::: SELECTED PASSAGE

Long-distance vMotion for disaster avoidance? Do the math first

The proponents of inter-DC layer-2 connectivity (required by long-distance vMotion) inevitably cite disaster avoidance (along with buzzword-bingo-winning business agility) as one of the primary requirements after they figure out stretched clusters might not be such a good idea (and there’s no way to explain the dangers of split subnets to some people). When faced with the disaster avoidance “requirement”, ask them to do some basic math first.

However, before starting this third-grade math exercise, let’s define disaster avoidance. The idea is simple: an iRene is approaching, you know you’ll have to shut down one of the data centers, and want to migrate the workload to another data center. Major obstacle: maximum round-trip time supported by vMotion with vSphere 4.x is 5 ms (some other documents cite 200 km), extended to 10 ms in vSphere 5.x. Is that enough to bring you out of harm’s way? It depends; you might want to check the disaster avoidance requirements against the distance limits first.

Now let’s focus on the inter-DC bandwidth. To simplify the math, assume you have two 1Gbps links (that seems to be a common inter-DC link speed these days) between your data centers.

If you have a single link and someone starts talking about disaster avoidance, tell them to buy the second link first.

The inter-DC links are probably not empty (or your boss should be asking you some tough questions), so let’s say we have 1Gbps of bandwidth available for disaster avoidance-induced vMotion. Assuming perfect link utilization, no protocol overhead, and no repeat copies of dirty memory pages, you can move a GB of RAM in 8 seconds ... or completely saturate a 1Gbps link to vacate a physical server with 256 GB or RAM in just over half an hour ... or 2 hours for a single quarter-rack UCS chassis full of B230 M1 blade servers. Obviously the moved VMs will cause long-distance traffic trombones, further increasing the utilization of inter-DC link and reducing effective migration rate.

So, the next time someone drops by with a great disaster avoidance scheme, make sure you ask the following questions (after politely listening to all the perceived business benefits):

How much workload do we need to migrate? Remember the VM RAM utilization only tends to increase (and the few mission-critical VMs they talk about today will likely explode as soon as you implement inter-DC vMotion), so you might want to multiply today’s figures by a healthy safety margin.

How quickly do we need to evacuate the data center? Don’t forget that this business objective includes the time required for all preparatory and cleanup operations, including fixing the storage configuration and IP routing at the end of the migration.

How often do you think we’ll do that? Of course the answer will be “we don’t know” but good disaster recovery planners should always know whether they’re trying to protect the assets against frequently recurring events (like yearly floods) or 100-year events.

::::::

● **TASK BRIEF**:
According to the passage on long-distance vMotion, what maximum round-trip time does vMotion support with vSphere 4.x?

::: SUPPLIED DATA

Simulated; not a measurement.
{"formula": "Na8VP4", "space_group": "Fd-3m", "property": "magnetocrystalline anisotropy and orbital moments", "method": {"name": "r²SCAN with spin–orbit coupling, by second variation with a local stand-in for r²SCAN's exchange–correlation kernel in the spins' response", "program": "dft", "known_error": "We haven't tested its orbital moments against measurements."}, "notes": ["Orbital moments are means over a site's atoms, within atomic spheres, in second variation, and positive where parallel to the atom's spin.", "The finest k-mesh has 64 points, with 311 empty bands and a smearing of 0.1 eV.", "The remaining notes are on the crystal's structure and ground state.", "r²SCAN can give a metal moments that are too large, or that the real one lacks, and can choose the wrong order."], "caution": "The crystal's structure or ground state is in some doubt; see the notes after the results.", "structure": {"origin_choice": 2, "cell": {"a": 13.319}, "sites": [["Na", "16c", 0, 0, 0], ["Na", "48f", 0.4044, 0.125, 0.125], ["V", "8a", 0.125, 0.125, 0.125], ["P", "32e", 0.2273, 0.2273, 0.2273]], "relaxed_in": "r²SCAN", "starting_structure": "a guess, made by putting other elements into another crystal's structure, and relaxing or resizing it with learned potentials"}, "values": {"anisotropy_constant_MJ_per_m3": null, "orbital_moments_μB": {"spins along a": {"V": -0.024}}}, "ground_state": {"method": "r²SCAN", "program": "dft", "energy_above_hull_meV_per_atom": 0, "magnetic_order": "ferromagnetic"}, "notes_on_the_results": {"notes": ["Spin–orbit coupling is added to the collinear state by second variation. In r²SCAN the spin moments within atomic spheres are V 1.06, P −0.05 μB.", "The crystal and its order are cubic, so to second order in the coupling no direction is favoured. The fourth-order constant that is left isn't calculated. In a metal it is usually some hundredths of a MJ/m³, but can be much more where an atom has a large orbital moment.", "The remaining notes are on the crystal's structure and ground state.", "The ground state's bands, in r²SCAN, touch or overlap only slightly, and that functional can close a real gap."]}, "run_times": {"this_property": ["r²SCAN single point with force-theorem magnetic anisotropy (26 atoms, 4×4×4 k-mesh, spin-polarised): 68 s on 16 vCPUs (Intel Xeon)."]}}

::::::

● **ANSWER BOX**:
5 ms